It the good old days, the only way to get a direct flight between China and Taiwan, across the Taiwan Straights, was to be a Chinese air force pilot escaping over the gap to a new life in Taiwan. Such daring pilots gave the planes to Taiwan, and were awarded great honours, including their weight in gold. Not sure what happened to their families in China.
Or as Wikipedia notes:
In one case the official pilot hijacked the plane: in October, 1998, on an Air China flight from Beijing to Kunming in Yunnan, he flew to Taiwan after threatening to crash the plane killing the passengers if the other members of the crew prevented him from flying to Taiwan.

So this story from the BBC earlier this year is a promosing sign:
Direct China-Taiwan flights start
Direct commercial flights have resumed between historic foes China and Taiwan for the first time in 55 years.

Six flights from mainland China touched down in Taipei, and a Taiwanese airliner landed in Beijing on Saturday.

Dancing lions and dragons greeted the first flights to arrive on both sides, and beaming passengers said they hoped the flights would become permanent.

Taiwan has banned flights to mainland China for more than half a century for what it called security reasons.

Over the next three weeks, 48 flights are scheduled for the Lunar New Year holidays, also linking Beijing and Shanghai with Taiwan.

The resumption of the service marks a rare agreement across the Taiwan Strait, but underlying tensions between the two governments still remain.

Saturday's flights will have to pass through Hong Kong or Macau air space, but they do not have to stop there, slashing flight times by three hours.

'Taiwan in time for dinner'

The first flight to land in Taipei came from Guangzhou in China.

The 277 passengers on board were greeted by officials, Taiwanese lawmakers, and a huge crowd of reporters as they walked under an arch of red and yellow balloons after landing.

They mainly comprised Taiwanese business people and their families who live and work in China and are coming home to celebrate the Lunar New Year on 9 February, the most important holiday on the Chinese calendar.

"We hope this historic flight can soon bring about regular air service so we Taiwanese business people can have lunch on the mainland and get back to Taiwan in time for dinner," businessman Wu Chien-chang told AP news agency.

At least 300,000 Taiwanese live and work on the mainland and until Saturday they have had to fly an indirect route back to Taiwan, changing planes at a third destination, a journey which is both time consuming and expensive, says the BBC's Caroline Gluck in Taipei.

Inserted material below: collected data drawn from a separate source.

Properties predicted by machine learning for real and hypothetical materials.

Compound	Space group	System	Functional	50% quantile of the κL-weighted phonon frequency distribution [cm^-1]
SIrAs	P6_3/mmc, #194	evaluated at temperature T = 300 K	ML-r2SCAN meta-GGA	74.5
AlGa7Si8	P1	at 300 K	ML-r2SCAN meta-GGA	46.2
MgSc2Al2Se4S3	C2, #5	evaluated at temperature T = 300 K	ML-r2SCAN meta-GGA	42.3
Ba10Sr5Sb6As3F3	Cmcm	at 300 K	ML-r2SCAN+rVV10	31.5
CuTaO3F	P-1, #2	evaluated at temperature T = 300 K	ML-r2SCAN meta-GGA	54.9
MnNi3BiF12	P1	at 300 K	ML-r2SCAN+U	43.7
Ba12BiAs9	P2_13, #198	evaluated at temperature T = 300 K	ML-r2SCAN+rVV10	23.6
BaY4Si3O13	P6_3, #173	evaluated at temperature T = 300 K	ML-r2SCAN meta-GGA	57.7
B3AlP4	P-43m, #215	evaluated at temperature T = 300 K	ML-r2SCAN meta-GGA	130
fergusonite neodymium niobate	-	evaluated at temperature T = 300 K	ML-r2SCAN meta-GGA	68.6
TiHg2GeF12	P4_2/nmc, #137	evaluated at temperature T = 300 K	ML-r2SCAN meta-GGA	45.5
Bi6WO12	R-3, #148	evaluated at temperature T = 300 K	ML-r2SCAN meta-GGA	35.9
CuAuAl2S4	I-42m, #121	evaluated at temperature T = 300 K	ML-r2SCAN meta-GGA	110
BiAlWO6	P4/mmm, #123	evaluated at temperature T = 300 K	ML-r2SCAN+U	82.2
AmSiF7	P2_1, #4	evaluated at temperature T = 300 K	ML-r2SCAN meta-GGA	44.3
Sr3O2S	P-3m1, #164	evaluated at temperature T = 300 K	ML-r2SCAN+rVV10	67.4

Later Taiwan's biggest carrier China Airlines made its first flight to Beijing, landing nearly half an hour early, and five more flights arrived in Taipei from Beijing and Shanghai.

Taiwan and China remain political foes. Beijing sees Taiwan as a breakaway province, and it will not deal with the government of President Chen Shui-bian, who is traditionally seen as pro-independence.

However, economic ties are booming, says our correspondent. Bilateral trade rose to $70bn dollars in 2004, up by more than 34% from 2003.

While China downplayed the landmark flights, Taiwanese officials called them a historic milestone which could form the basis of future exchanges and talks between the two sides.

But they have also warned that plans by China to enact an anti-secession law aimed at blocking Taiwanese independence could jeopardise that opportunity and even prove a major setback to future cross-strait ties.




And this week there were announcements that direct flights, up to 36 a week, could commence in July. Meaning less time in the air, or at HK stopovers. And a quicker way for Taiwanese businessmen to meet up with their second wives in China.